Perhaps there are indeed gods telling people to listen to their priests, telling people that the only true way to be in relationship to them is through the prescriptions and doctrines set out by their chosen ones.  But it seems to me this is precisely the process by which the belief of a people becomes channeled into power for a handful of the ‘Elect.’  And woe betide the heretic or the witch who dare approach the divine by any other gate but the one they guard.

Enclosure can happen for meaning, too.  In fact, that’s always been the trick of Authority; convince people they have no other access to meaning except through their prescribed doctrines, just as Capital convinces us we have no access to exchange except through property and the market or the State convinces us we’ll die without it.
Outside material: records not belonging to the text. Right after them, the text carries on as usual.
| crystal | space group | system | theory | remark | conduction band minimum below the vacuum level [eV] | observed |
|---|---|---|---|---|---|---|
| monoclinic Ga2O3(100) surface | - | 18.2 Å thick film | WC | - | 5.2 | electron affinity 4 eV (single crystal, (100) face, photoemission spectroscopy) |
| Ti2N2O(010) surface | #36 | 9.0 Å thick film | PBEsol | - | 2.7 | - |
| CuPt-type In0.5Ga0.5P(11-20) surface | - | 4.1 Å thick film | PBE | - | 3.6 | - |
| ordered Mg0.5Hg0.5Se(11-20) surface | #156 | 6.4 Å thick film | PBE+D3 | - | 3.9 | - |
| ordered Sn0.5Ge0.5Te(010) surface | #8 | 10.7 Å thick film | PBEsol | - | 4.2 | - |
| GaAs | - | film with its surfaces parallel to the (10-10) planes, roughly 10 Å in thickness, outermost As sites occupied by P | PBEsol | - | 4.1 | - |
| ordered Mg0.2Zn0.8O(110) surface | #139 | 6.4 Å thick film | r2SCAN+D3(BJ)-ATM | - | 3.4 | Mg0.2Zn0.8O (P63mc): electron affinity 3.7 eV (film, UPS and UV-vis Tauc gap) |
| guanajuatite (Bi2Se3) | - | (001) slab, 11.4 Å thick film | HSE06@PBE | - | 4.1 | - |
| SnPtS2Se2 | #6 | atomically thin sheet, 2-layer | HSE06 | doubtful | 5.0 | - |
| Zn5S2Se2Te(010) surface | #44 | 6.0 Å thick film | r2SCAN | doubtful: the cells may differ in a second way, such as a distortion that only some of them made, so their differences needn't come from the stated change | 3.6 | - |
| In2GaSb3(010) surface | #44 | 6.9 Å thick film | HSE06 | - | 4.2 | - |
| ZrSnS4 | #10 | atomically thin sheet, 3-layer | B3LYP | - | 6.0 | - |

Isn’t this really what the witch has always been so hated, though? The witch asserts that we need nothing to approach the Other, and that there is nothing we can truly offer anyone except our being.

As a friend pointed out the other day:

“Some want to be possessed by a god. Some want to possess a god.”

And I added, “and both are much easier than self-possession.”

 

Responses to “Gods & Authority”

  1. Dver

    In my experience, even a witch knows you don’t approach the Other empty-handed. Yes, we give of ourselves – give and give and give. But it’s not all done intangibly, just like what we get in return isn’t only intangible.

    I don’t know about anyone else, but I’m certainly not asserting we should bow our heads to priests who tell us what to do – priests are often useful but not actually necessary in polytheism or animism. Anyone can learn to listen to the gods. But if your gods never ask anything from you that is difficult or surprising or challenging (and that might sometimes include asking you to submit to Their will above your own now and then), you are probably confusing a god for your own mind.

    1. Rhyd Wildermuth

      I completely agree with you, actually, though the statement that priests are useful but not necessary is becoming a bit of a heresy lately. 😦

      And yes, the gods ask some awfully hard stuff from us. I’m not sure they’ve necessarily ever asked me to submit to anything; however, there’s a similar process. That Newgrange thing that happened two years ago? The one I didn’t put my name in for? That’d be a good example. Not ‘submit to my will’ but ‘hey–we think you should go to Newgrange for midwinter solstice, there’s something we want you to do there, yeah this will fuck up your life for a bit and make you really poor and you’ll lose a relationship, but hey! What do you think?”

      One -could- say that I submitted to their will there. I think, though, it was a bit more like being convinced their idea was a good one. Sometimes the gods I know feel like overeager friends who totally want to show you something awesome even though they know you don’t really want to get out of bed.

  2. crazy yellow ant

    “there’s something we want you to do there, yeah this will fuck up your life for a bit and make you really poor and you’ll lose a relationship, but hey! What do you think?”

    Hmm, I’d be negotiating the terms of the transaction…first. If Judgment & Wisdom are qualities the gods imbue us with, how often must they face-palm when we scamper off with some half-baked idea?

    I stepped in something icky when I read “The Hero’s Journey”. Joseph Campbell had been a kind of priest, eh?